XML retrieval

XML-Retrieval, or XML Information Retrieval, is the content-based retrieval of documents structured with the eXtensible Markup Language (XML). As such it is used for computing relevance of XML-documents [7].

Most XML-Retrieval approaches do so based on techniques from the information retrieval (IR) area, e.g. by computing the similarity between a query consisting of keywords (= query terms) and the document. However, in XML-Retrieval the query can also contain structural hints. So called "content and structure" (CAS) queries enable users to specify what structure the requested content can or must have.
Taking advantage of the self-describing structure of XML-documents can improve the search for XML-documents significantly. This includes the use of CAS-queries, the weighting of different XML-elements differently and the focused retrieval of sub-documents.
Ranking in XML-Retrieval can incorporate both content relevance and structural similarity, which is the resemblance between the structure given in the query and the structure of the document. Also, the retrieval units resulting from an XML query may not always be entire documents, but can be any deeply nested XML elements, i.e. dynamic documents. The aim is to find the smallest retrieval unit that is highly relevant. Relevance can be defined according to the notion of specificity, which is the extent to which a retrieval unit focuses on the topic of request [4].

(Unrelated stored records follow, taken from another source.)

Sb 6.508 1.573 33.608
Sb 10.845 1.572 33.596

A periodic cell with the fault and a point defect at one site (63 Ga and 65 Sb atoms), relaxed in r2SCAN:
128
Lattice="8.673 -6.1327 0 8.673 6.1327 0 0 0 34.7238" pbc="T T T"
Ga 6.525 -2.981 1.016
Ga 10.84 -2.977 0.989
Sb 4.346 -1.472 1.037
Sb 8.676 -1.444 1.022
Sb 13.004 -1.445 1.023
Ga 6.482 3.151 1.015
Sb 8.661 4.66 1.037
Ga 10.84 3.141 1.053
Sb 2.166 1.499 3.052
Ga 8.64 -6.101 3.218
Sb 6.528 -4.493 3.193
Ga 4.367 0.032 3.219
Ga 8.644 0.126 3.158
Ga 13.037 0.125 3.16
Sb 6.479 1.64 3.193
Sb 10.841 1.611 3.224
Ga 6.459 -2.996 5.386
Sb 10.839 -2.965 5.447
Sb 4.315 -1.459 5.421
Sb 8.44 -1.263 5.382
Sb 13.24 -1.266 5.383
Ga 6.551 3.136 5.385
Ga 10.841 3.143 5.395
Sb 8.694 4.674 5.422
Sb 6.5 1.512 7.519
Sb 10.843 1.498 7.501
Sb 15.185 1.513 7.519
Ga 4.413 -0.137 7.74
Ga 8.66 -0.027 7.723
Ga 13.025 -0.027 7.723
Sb 2.169 1.277 7.747
Ga 8.599 5.996 7.741
Ga 4.379 -1.535 9.71
Ga 8.686 -1.495 9.672
Ga 13.003 -1.495 9.672
Ga 8.636 4.597 9.71
Sb 10.844 3.095 9.847
Sb 6.547 -3.061 9.896
Sb 10.844 -3.057 9.91
Sb 6.468 3.071 9.896
Sb 8.683 -0.076 11.932
Sb 13.008 -0.076 11.932
Sb 4.329 -0.094 11.951
Ga 2.172 1.447 12.007
Ga 6.494 1.423 11.979
Ga 15.197 1.423 11.979
Ga 10.845 1.457 11.954
Sb 8.689 6.038 11.952
Sb 6.511 -3.128 14.113
Sb 10.846 -3.122 14.144
Ga 4.337 -1.603 14.123
Ga 8.677 -1.592 14.11
Ga 13.014 -1.592 14.11
Sb 6.508 3.004 14.113
Sb 10.846 2.998 14.117
Ga 8.681 4.529 14.124
Sb 4.341 -0.061 16.284
Sb 8.673 -0.061 16.278
Sb 13.016 -0.061 16.277
Ga 2.172 1.469 16.296
Ga 6.507 1.473 16.279
Ga 10.845 1.464 16.278
Ga 15.183 1.473 16.279
Sb 8.676 6.072 16.284
Sb 6.507 -3.123 18.441
Sb 10.843 -3.121 18.449
Ga 4.338 -1.593 18.446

An Overview of existing approaches is given in [1] and [5]. The INitiative for the Evaluation of XML-Retrieval (INEX) was founded in 2002 and provides a platform for evaluating such algorithms [4]. Three different areas influence XML-Retrieval [2]:

• Traditional XML query languages:
Query languages such as the W3C standard XQuery [8] supply complex queries, but only look for exact matches. Therefore, they need to be extended to allow for vague search with relevance computing. Most XML-centred approaches imply a quite exact knowledge of the documents’ schemas [6].
• Databases:
Classic database systems have adopted the possibility to store semi-structured data [2] and resulted in the development of XML-databases. Often, they are very formal, concentrate more on searching than on ranking, and are used by experienced users able to formulate complex queries.
• Information Retrieval:
Classic Information Retrieval models such as the Vector Space Model provide relevance ranking, but do not include document structure; only flat queries are supported. Also, they apply a static document concept, so that retrieval units usually are entire documents [6]. They can be extended to consider structural information and dynamic document retrieval. Examples for approaches extending the Vector Space Model are [3] and [6]: they use document subtrees (index terms plus structure) as dimensions of the vector space.

References:

[1] Amer-Yahia, S.; Lalmas, Mounia: XML Search: Languages, INEX and Scoring. SIGMOD Rec. Vol. 35, No. 4, 2006.
[2] Fuhr, Norbert; Gövert, N.; Kazai, Gabriella; Lalmas, Mounia (eds.): INitiative for the Evaluation of XML Retrieval (INEX).
In: Proc. of the First INEX Workshop, Dagstuhl, Germany, 2002, ERCIM Workshop Proceedings, France, 2003. [3] Liu, S.; Zou, Q.; Chu, W.: Configurable Indexing and Ranking for XML Information Retrieval.
In: Proc. of the 27th Annual International ACM SIGIR Conference, ACM Press, 2004.
[4] Malik, Sadia; Trotman, Andrew; Lalmas, Mounia; Fuhr, Norbert: Overview of INEX 2006.
In: Proc. of the Fifth Workshop of the INitiative for the Evaluation of XML Retrieval, Germany, 2007.
[5] Pal, Sukomal: XML Retrieval – A Survey. 2007, Technical Report, CVPR, [1].
[6] Schlieder, Torsten; Meuss, H.: Querying and Ranking XML Documents. Journal of the American Society for Information Science and Technology, Vol. 53, No. 6, 2002.
[7] Winter, Judith; Drobnik, Oswald: An Architecture for XML Information Retrieval in a Peer-to-Peer Environment.
ACM PIKM2007 at ACM 16th Conference on Information and Knowledge Management (CIKM 2007), Lisbon, Portugal, 2007.
[8] World Wide Web Consortium: XQuery 1.0: An XML Query Language. W3C Recommendation, 23. Jan. 2007, http://www.w3.org/TR/xquery/.